● EXCERPT PROVIDED
Then show your attempt please.
Arka420 said:
Conservation of momentum? Well,I don't have the inital velocity.
The initial velocity is negligible, but conservation of momentum doesn't help here.
 
mfb said:
The initial velocity is negligible, but conservation of momentum doesn't help here.
Hmm. Looks like all I have to do is conserve energy.
 
mfb said:
Then show your attempt please.
Is the equation 2mgl = mgl + 1/2mv^2 + 1/2Iw^2 (I is the moment of inertia about the center of the pulley wheel,while w is the angular velocity) by any chance?
 
Where do 2mgl and mgl come from?
Arka420 said:
(I is the moment of inertia about the center of the pulley wheel
The moment of inertia of what?
 
mfb said:
Where do 2mgl and mgl come from?
They are the gravitational potential energy terms. Seeing that the length of the chain is not given,we can say that (pi)R = half times the length (which is given in the question itself).
mfb said:
The moment of inertia of what?
The moment of inertia of the mass m about the center of the pulley?

Am I doing something wrong?
 
Arka420 said:
They are the gravitational potential energy terms.
Sure, but potential of what relative to what? They don't look right in the way you used them.
Arka420 said:
The moment of inertia of the mass m about the center of the pulley?
Okay.
Arka420 said:
Am I doing something wrong?

● PROBLEM STATEMENT
In the forum thread about the chain and pulley, what does w stand for in the equation Arka420 proposes?

● DATA SECTION
Computed values

We ran HISS on GaAgS₂ [P3m1] (+3% strain along [112̄0], no Poisson relaxation) (remark: doubtful: the cells may differ in a second way, such as a distortion that only some of them made, so their differences needn't come from the stated change) and found that its electron effective mass is 0.43 m_0.
We ran PBEsol on MnV₃Zn₂O₈ [R3̄m] ((0001) in-plane biaxial strain of -0.75%) and found that its lattice parameter a is 5.778 Å, its length of lattice vector c is 14.97 Å, its D_calc is 5.370 g/cm3, its average nearest-neighbour interatomic distance is 1.964 Å, its shortest V nearest-neighbour distance is 1.994 Å and its longest V–X distance (X = first-shell neighbor) is 2.004 Å.
When ordered Mg₀.₂Hg₀.₄Zn₀.₄Te [F222] is calculated with HSE06, the cell volume per atom is 32 Å³/atom.
When Nb₃C₄ [Immm] is calculated with HSE06, the cell volume per atom is 10 Å³/atom.
We ran PBEsol on Ru₂ReSb [I4/mmm] and found that its electronic DOS in a window of about ±0.2 eV centered on the Fermi energy is 1.127 states/eV per atom and its mean magnitude of the group velocity on the Fermi surface is 2.863 10⁵ m/s.
We ran r2SCAN on VCa₂O₃ [Immm] and found that its cell volume per atom is 12 Å³/atom.
We ran HSE06 on AlSc₄YN₆ [P3m1] and found that its cell volume per atom is 11 Å³/atom.
When Na₂H₁₁PO₈ [Pmn2₁] (-1.5% [100] uniaxial strain) is calculated with PET-OMat-S+D3(BJ) (machine-learned potential), the cell volume per atom is 9 Å³/atom. Experiment gives unstrained Na2H11PO8 (Pmn21) a volume of 9.72 Å³/atom (diffraction).
We ran SCAN on SnGeCSi5 [P222] and found that its electronic DOS in a window of about ±0.2 eV centered on the Fermi energy is 0.098 states/eV per atom.
We ran HSE06+D3 on AsCl₅ [P2₁/c] (lattice fixed to that of SbCl₅) and found that its calculated E_gap is 2.8 eV.
When RhFeMnGe [F4̄3m] is calculated with WC, the formation enthalpy is -0.2 eV/atom.
We ran HSE06+D3 on C3H3BrN2O3 [P21/m] (+0.5% biaxial strain in the (100) plane) and found that its calculated direct band gap is 4.318 eV, its energy relative to the unstrained structure is 0.000 meV/atom and its half-trace of the in-plane stress tensor (compression negative) is 0.104 GPa.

● ANSWER FOR THIS EXERCISE
The angular velocity.